Exercise details –
Where in the data does the word "PBEsol" appear? Find those lines and copy them.
** Exercise data follows **
Relaxed structures: CsScS2

In CsScS2, a fraction x of the Cs atoms was replaced by Rb. Every composition used one cell of 16 atoms with 4 of these sites, and the atoms and the lattice relaxed.

CsScS2 (R3m), relaxed in PBEsol:
{"group": "R3m", "cell": {"a": 3.82, "c": 23.665}, "sites": [["Cs", "3a", 0, 0, 0], ["S", "3a", 0, 0, 0.5603], ["S", "3a", 0, 0, 0.7768], ["Sc", "3a", 0, 0, 0.1686]]}

CsScS2 (R3m), relaxed in r2SCAN+rVV10:
{"group": "R3m", "cell": {"a": 3.846, "c": 23.946}, "sites": [["Cs", "3a", 0, 0, 0.9998], ["S", "3a", 0, 0, 0.223], ["S", "3a", 0, 0, 0.4401], ["Sc", "3a", 0, 0, 0.8315]]}

Cs3RbSc4S8 (R3m), relaxed in PBEsol:
{"group": "R3m", "cell": {"a": 7.629, "c": 23.452}, "sites": [["Cs", "9b", 0.0006, 0.5003, 0], ["Rb", "3a", 0, 0, 0.0001], ["S", "3a", 0, 0, 0.2235], ["S", "3a", 0, 0, 0.4402], ["S", "9b", 0.1679, 0.3359, 0.772], ["S", "9b", 0.1681, 0.3361, 0.5573], ["Sc", "3a", 0, 0, 0.8313], ["Sc", "9b", 0.0007, 0.5004, 0.8315]]}

Cs3RbSc4S8 (R3m), relaxed in r2SCAN:
{"group": "R3m", "cell": {"a": 7.724, "c": 23.821}, "sites": [["Cs", "9b", 0.167, 0.3341, 0.3334], ["Rb", "3a", 0, 0, 0.9999], ["S", "3a", 0, 0, 0.559], ["S", "3a", 0, 0, 0.7772], ["S", "9b", 0.0027, 0.5013, 0.5606], ["S", "9b", 0.003, 0.5015, 0.7766], ["Sc", "3a", 0, 0, 0.1686], ["Sc", "9b", 0.1671, 0.3341, 0.5018]]}

Cs3RbSc4S8 (R3m), relaxed in r2SCAN+rVV10:
{"group": "R3m", "cell": {"a": 7.677, "c": 23.714}, "sites": [["Cs", "9b", 0.0008, 0.5004, 0.9999], ["Rb", "3a", 0, 0, 0.9999], ["S", "3a", 0, 0, 0.2232], ["S", "3a", 0, 0, 0.4406], ["S", "9b", 0.1681, 0.3361, 0.7723], ["S", "9b", 0.1682, 0.3364, 0.5572], ["Sc", "3a", 0, 0, 0.8313], ["Sc", "9b", 0.0007, 0.5004, 0.8315]]}

CsRbSc2S4 (Pm), relaxed in HSE06:
{"group": "Pm", "cell": {"a": 6.674, "b": 3.856, "c": 8.141, "beta": 105.81}, "sites": [["Cs", "1b", 0.4987, 0.5, 0.9999], ["Rb", "1a", 0.0003, 0, 0.0002], ["S", "1a", 0.2207, 0, 0.6708], ["S", "1a", 0.4376, 0, 0.3197], ["S", "1b", 0.7273, 0.5, 0.6725], ["S", "1b", 0.9412, 0.5, 0.3146], ["Sc", "1a", 0.8322, 0, 0.4941], ["Sc", "1b", 0.3309, 0.5, 0.4947]]}

CsRbSc2S4 (Pm), relaxed in PBEsol:
{"group": "Pm", "cell": {"a": 6.594, "b": 3.809, "c": 8.044, "beta": 105.82}, "sites": [["Cs", "1b", 0.4989, 0.5, 0], ["Rb", "1a", 0.0004, 0, 0.0003], ["S", "1a", 0.2213, 0, 0.6729], ["S", "1a", 0.4368, 0, 0.3176], ["S", "1b", 0.728, 0.5, 0.6745], ["S", "1b", 0.9405, 0.5, 0.3126], ["Sc", "1a", 0.8321, 0, 0.4939], ["Sc", "1b", 0.3309, 0.5, 0.4947]]}

CsRbSc2S4 (Pm), relaxed in r2SCAN:
{"group": "Pm", "cell": {"a": 6.672, "b": 3.856, "c": 8.162, "beta": 105.77}, "sites": [["Cs", "1b", 0.4984, 0.5, 0.9997], ["Rb", "1a", 0.0003, 0, 0], ["S", "1a", 0.2205, 0, 0.671], ["S", "1a", 0.4375, 0, 0.3197], ["S", "1b", 0.7278, 0.5, 0.673], ["S", "1b", 0.9413, 0.5, 0.3142], ["Sc", "1a", 0.8323, 0, 0.4941], ["Sc", "1b", 0.3308, 0.5, 0.4946]]}

CsRbSc2S4 (Pm), relaxed in r2SCAN+rVV10:
{"group": "Pm", "cell": {"a": 6.632, "b": 3.833, "c": 8.124, "beta": 105.74}, "sites": [["Cs", "1b", 0.4982, 0.5, 0.9996], ["Rb", "1a", 0.0002, 0, 0.9998], ["S", "1a", 0.2209, 0, 0.6723], ["S", "1a", 0.437, 0, 0.3186], ["S", "1b", 0.7284, 0.5, 0.6744], ["S", "1b", 0.941, 0.5, 0.3129], ["Sc", "1a", 0.8322, 0, 0.4939], ["Sc", "1b", 0.331, 0.5, 0.4949]]}

CsRb3Sc4S8 (R3m), relaxed in PBEsol:
{"group": "R3m", "cell": {"a": 7.603, "c": 22.964}, "sites": [["Cs", "3a", 0, 0, 0.5], ["Rb", "9b", 0.167, 0.334, 0.8334], ["S", "3a", 0, 0, 0.7258], ["S", "3a", 0, 0, 0.9362], ["S", "9b", 0.0028, 0.5014, 0.938], ["S", "9b", 0.0034, 0.5017, 0.7252], ["Sc", "3a", 0, 0, 0.3317], ["Sc", "9b", 0.167, 0.3341, 0.6647]]}

CsRb3Sc4S8 (R3m), relaxed in r2SCAN:
{"group": "R3m", "cell": {"a": 7.692, "c": 23.286}, "sites": [["Cs", "3a", 0, 0, 0.0001], ["Rb", "9b", 0.0009, 0.5004, 0], ["S", "3a", 0, 0, 0.5633], ["S", "3a", 0, 0, 0.7746], ["S", "9b", 0.1682, 0.3364, 0.8947], ["S", "9b", 0.1685, 0.337, 0.1087], ["Sc", "3a", 0, 0, 0.1684], ["Sc", "9b", 0.0009, 0.5004, 0.1686]]}

CsRb3Sc4S8 (R3m), relaxed in r2SCAN+rVV10:
{"group": "R3m", "cell": {"a": 7.648, "c": 23.18}, "sites": [["Cs", "3a", 0, 0, 0.4999], ["Rb", "9b", 0.1672, 0.3343, 0.8333], ["S", "3a", 0, 0, 0.7258], ["S", "3a", 0, 0, 0.9362], ["S", "9b", 0.0031, 0.5016, 0.9383], ["S", "9b", 0.0038, 0.5019, 0.7251], ["Sc", "3a", 0, 0, 0.3318], ["Sc", "9b", 0.1671, 0.3341, 0.6647]]}

RbScS2 (R3m), relaxed in HSE06:
{"group": "R3m", "cell": {"a": 3.838, "c": 22.949}, "sites": [["Rb", "3a", 0, 0, 0], ["S", "3a", 0, 0, 0.5627], ["S", "3a", 0, 0, 0.7744], ["Sc", "3a", 0, 0, 0.1686]]}

RbScS2 (R3m), relaxed in PBEsol:
{"group": "R3m", "cell": {"a": 3.795, "c": 22.688}, "sites": [["Rb", "3a", 0, 0, 0.9999], ["S", "3a", 0, 0, 0.5633], ["S", "3a", 0, 0, 0.7738], ["Sc", "3a", 0, 0, 0.1686]]}

RbScS2 (R3m), relaxed in r2SCAN:
{"group": "R3m", "cell": {"a": 3.838, "c": 22.981}, "sites": [["Rb", "3a", 0, 0, 0], ["S", "3a", 0, 0, 0.2258], ["S", "3a", 0, 0, 0.4372], ["Sc", "3a", 0, 0, 0.8314]]}

RbScS2 (R3m), relaxed in r2SCAN+rVV10:
{"group": "R3m", "cell": {"a": 3.817, "c": 22.875}, "sites": [["Rb", "3a", 0, 0, 0.0001], ["S", "3a", 0, 0, 0.5632], ["S", "3a", 0, 0, 0.7738], ["Sc", "3a", 0, 0, 0.1686]]}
** End of Exercise data **
Reply to the task –
CsScS2 (R3m), relaxed in PBEsol:
Cs3RbSc4S8 (R3m), relaxed in PBEsol:
CsRbSc2S4 (Pm), relaxed in PBEsol:
CsRb3Sc4S8 (R3m), relaxed in PBEsol:
RbScS2 (R3m), relaxed in PBEsol:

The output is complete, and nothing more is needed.